My story actually started in sixth grade when my mom suggested that I go out for wrestling. I had brought home a flyer from school in my bag, but I hadn't asked to wrestle because I figured I needed to help on the farm. It was winter time and my mom wanted me to go out for a sport. I said yes, I wanted to, and the rest is history. I wrestled from 6th grade until my 2nd year in college. I loved every second of it. It was something that I was good at. I remember placing 6th at State my senior year thinking I wanted to keep wrestling. The idea that I would never wrestle again was disturbing to me.

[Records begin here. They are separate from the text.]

Computed values

DFT (r2SCAN) run on trigonal Nb3Ru3Sb2As (P3m1) finished: density = 8.83 g/cm³, energy above competing phases = 15 meV/atom, cohesive energy = 5.67 eV/atom
DFT (r2SCAN) run on hexagonal Y3FePd2Al3 (P-62m) finished: density = 5.80 g/cm³, cohesive energy = 4.68 eV/atom, states at Fermi level = 0.601 per eV per atom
Calculated properties

PBE gives A15 Nb3Ga in Pm-3n a lattice constant a of 5.175 Å. In experiments on Nb3Ga (Pm-3n), a = 5.17 Å (arc-melted, annealed). LDA gives the neutral point defect In$_\text{Ga}$ in InGaSSe in P$\bar{6}$m2, hexagonal (32-atom supercell, referenced to the pure elements) (remark: doubtful: it includes the strain energy of another functional's geometry) a formation energy of 0.16 eV. PBEsol predicts that the (110) surface plane of Heusler LiAg$_{2}$Sn in Fm$\bar{3}$m, cubic (9.3 Å slab) has a surface energy of 0.73 J/m². PBE gives cubic antiperovskite Ca$_{3}$SiO a lattice constant a of 4.713 Å, a density of 2.606 g/cm³, a mean distance to the nearest neighbour of 2.552 Å and a mean distance from Si to its 12 nearest neighbours of 3.333 Å.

First-principles data

Compound & Space group & System & Functional & Result \\
\hline
film of CuAl(10-1) on Ru(0001), lattice match 3 & - & - & r2SCAN+rVV10 & work of separation 4.02 J/m²; shortest distance across 2.40 Å; contact potential -0.793 eV \\
(110) YCoSi$_{2}$ surface & Cmcm & spin-paired calculation & r2SCAN meta-GGA & work function 3.3 eV \\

I wasn't recruited out of High School. So I walked on at Northern State University in Aberdeen, South Dakota. I really enjoyed wrestling. But I was also enjoying partying a little to much in college and ended up being kicked off the Team because of my GPA. What happened next was the assistant Wrestling Coach asked me if I would like to train in Muay Thai. I wasn't wrestling, so I said sure, I would love to learn to kick really hard. I was lucky Dan (the guy who asked me to train) had trained in JKD, Muay Thai, Boxing ect.. This was kind of my first introduction besides wrestling to Martial Arts. We eventually watched a copy of the UFC together and then we bought the 2nd one. I remember watching most of the guys thinking and believing I could beat everyone besides Royce. Royce, of course, seemed superior because he knew Jiu-Jitsu and I had no idea what he was doing.
I remember thinking to myself " I have to learn this Jiu-Jitsu stuff". The idea that Royce could beat me bothered me greatly. I know the idea that a wrestler who wasn't recruited out of High School. Being worried about being the toughest man alive is really crazy. But I was. I had a strong belief that I would thrive in MMA. The combination of wrestling, hitting people, and being tough. I really thought I would succeed at and eventually be the best at. But my biggest problem was I lived in Northern South Dakota. With the nearest legitimate BJJ School being in Dallas Texas.

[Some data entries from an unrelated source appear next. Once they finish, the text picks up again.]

DFT results

PBEsol gives cubic Ag$_{4}$SO (space group P$\bar{4}$3m, cubic) an Ag$_{2}$O–Ag$_{2}$S mixing energy (Pn$\bar{3}$m endmembers as reference) of -15.97 meV atom⁻¹.
PBE gives cubic Ag$_{8}$SO$_{3}$ (space group F$\bar{4}$3m, cubic) (remark: doubtful: the cell and its end members may not have kept one structure) an Ag$_{2}$O–Ag$_{2}$S mixing energy (Pn$\bar{3}$m endmembers as reference) of 23.61 meV atom⁻¹.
Computed values

Crystal & System & Theory & Remark & Shortest bond length Ru-Ru [Å] & Longest bond length Ru-Ru [Å] & Bond length Ru-Cl (to the adsorbate) [Å] \\
\hline
Ru(0001)-p(2×2)-O (θ = 1/4, hcp sites) & surface Ru atom (bonded to 9 Ru, and to Cl of the adsorbate; 1.2 Å below the adsorbate-free surface's top heavy atom) beside intact adsorbed SiCl2, coverage 0.99 per nm² & r2SCAN+rVV10 & a bond of the surface opens & 2.58 & 2.75 & 2.55 \\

Computed values

* Mg3La3Pt2Pd (P-62m): GGA-PBEsol volume 22.9 Å³ per atom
triclinic Ca4Cu (space group #2), Ag dopant on a Cu site (Ag_{Cu}), substitution level 1/6 by r2SCAN → lattice constant a 6.462 Å, lattice constant b 7.415 Å, lattice constant c 8.582 Å, mean distance from the doped site to its nearest neighbour 2.684 Å, change in volume per atom 0.828 %
MgCr4S8 (space group R-3m), Fe substituting for Cr (site 2 of 2), 1 in 8 by HSE06 → density of states within about 0.4 eV of the Fermi level 0.223 states/eV per atom, spin polarisation near the Fermi level 76.51 %, net spin moment of the cell 20 μB, largest spin moment on one atom 2.983 μB
tetragonal Al3Cu2Ru (space group #123) by HSE06 → density of states within about 0.2 eV of the Fermi level 0.143 states/eV per atom
In2Ga5Sb7 (space group R3m) by r2SCAN → calculated gap between filled and empty levels 0.000 eV
orthorhombic CdHg4Se3Te2(100) surface (space group #44), 6.7 Å thick film by HSE06 → electron affinity 4.3 eV
monoclinic NbNiO4(100) surface (space group #12), 11.4 Å thick film by PBEsol → net moment 0.1 μB/atom
tetragonal CaLa2Pd3 (space group #123) by r2SCAN+D3(BJ)-ATM → density of states within about 0.4 eV of the Fermi level 0.588 states/eV per atom
orthorhombic MgRhY(001) surface (space group #62), 12.7 Å thick film by PBEsol → density of states within about 0.2 eV of the Fermi level 0.521 states/eV per atom
hexagonal CdK4MgSn2(11-20) surface (space group #187), 5.2 Å thick film by r2SCAN+rVV10 (remark: doubtful: it includes the strain energy of another functional's geometry) → surface energy 0.3 J/m2
orthorhombic Fe2GeO5 (space group #63) by r2SCAN → lattice constant a 3.722 Å, lattice constant b 9.854 Å, lattice constant c 9.705 Å, density 4.933 g/cm³, mean distance to the nearest neighbour 1.888 Å, shortest distance between two atoms 1.828 Å
monoclinic Fe2Pd5Pt2(010) surface (space group #12), 7.6 Å thick film by HISS → calculated band gap 0.0 eV
monoclinic FeO6RuSr2 (space group #12) by GAM (remark: doubtful: the moment doesn't fit the electron count, so bands are partly filled on this k-mesh) → largest spin moment on one atom 3.927 μB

So I bought a copy of Renzo Gracie instructional that he had. This is before DVD it was a VHS tape. So we would pop the VHS tape in the VCR push all the furniture out of the living room and start drilling moves. Then this would usually lead to us grappling in the middle of the living room. Putting holes in the rent house walls. Eventually my buddy Dan moved to Dallas Texas. He called me all excited that he had found Carlos Machado's gym and was going to start training there. I was incredible jealous. Dan was going to be able to kick my ass with all this hands on instruction he was going to be receiving from Carlos. So I made up my mind right then that I was going to visit Dan over Spring Break. Keep in mind I had never been out of the tri state area since I was 10 years old on a family vacation when we went to California. I was a broke college kid but I was determined to not get my butt kicked by Dan the next time I saw him.

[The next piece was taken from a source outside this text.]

Simulation summary

According to GGA-PBEsol, ilmenite-type MgSiO₃ has a calculated energy band gap of 6.02 eV. Measurements on MgSiO3 (enstatite, Pbca) find a band gap of 8.8 eV (300 K, normal-incidence specular reflectance). According to HSE, orthorhombic MgCrO₄ (space group Cmcm) has a calculated energy band gap of 3.78 eV. At the r2SCAN+rVV10 level, Ag2CuSbO4 (space group P4122) shows a calculated energy band gap of 0.00 eV. According to r²SCAN, orthorhombic Co₂Al (space group Pnma) (NM calculation) has a calculated energy band gap of 0.00 eV. At the r2SCAN+rVV10 level, TaPd2Se4 (space group Pmc21) shows a calculated energy band gap of 0.20 eV. According to HSE, InAl2BS6 (space group P31) has a calculated energy band gap of 3.10 eV. According to r2SCAN+U, K2TiF6 (space group P-3m1) has a calculated energy band gap of 5.57 eV. According to HSE, orthorhombic Li₅MgAl₃TiF₂₀ (space group Cmm2) has a calculated energy band gap of 6.48 eV. At the DD-RSH-CAM level, low-cristobalite AlPO₄ (space group C222₁) shows a calculated energy band gap of 11.02 eV. Experiment gives AlPO4 (phase not stated) an optical gap of 8.1 eV. According to r²SCAN, monoclinic Ta₃Fe₂Si (space group Pc) has a calculated energy band gap of 0.00 eV. At the r²SCAN level, InAl3O6 (space group P-1) shows a calculated energy band gap of 4.12 eV. According to HSE, trigonal YAlSiTe (space group P3m1) has a calculated energy band gap of 0.33 eV.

So I started picking up extra shifts at the bar I worked at as a bartender. I managed to save enough money for gas food ect.. to head to TX and train for 10 days. I brought along a video camera and would record part of the training so I could come home and drill the moves I learned. Plus I was taking notes like a mad man. That first trip was a huge learning experience for me. Not only did I discover real Jiu-Jitsu training but I discovered a whole new world in Dallas, Fort Worth. I really think that trip changed my life forever.
Before that trip I was a High School/College level wrestler that was a tough kid. But new very little about the World that surrounded him. Granted I could walk on to any farm and work/make a farm hand wage in-between Dallas and Aberdeen. That first time I stayed in Dallas I was surrounded by people who worked in different industries. In South Dakota I new farmers from small towns that supported farmers. I know what you are thinking, how did being exposed to all these different people change me? I think it made believe that I could make it out of my comfort zone. People were just people and I could move anywhere in the world and I would figure out a way to accomplish my goals.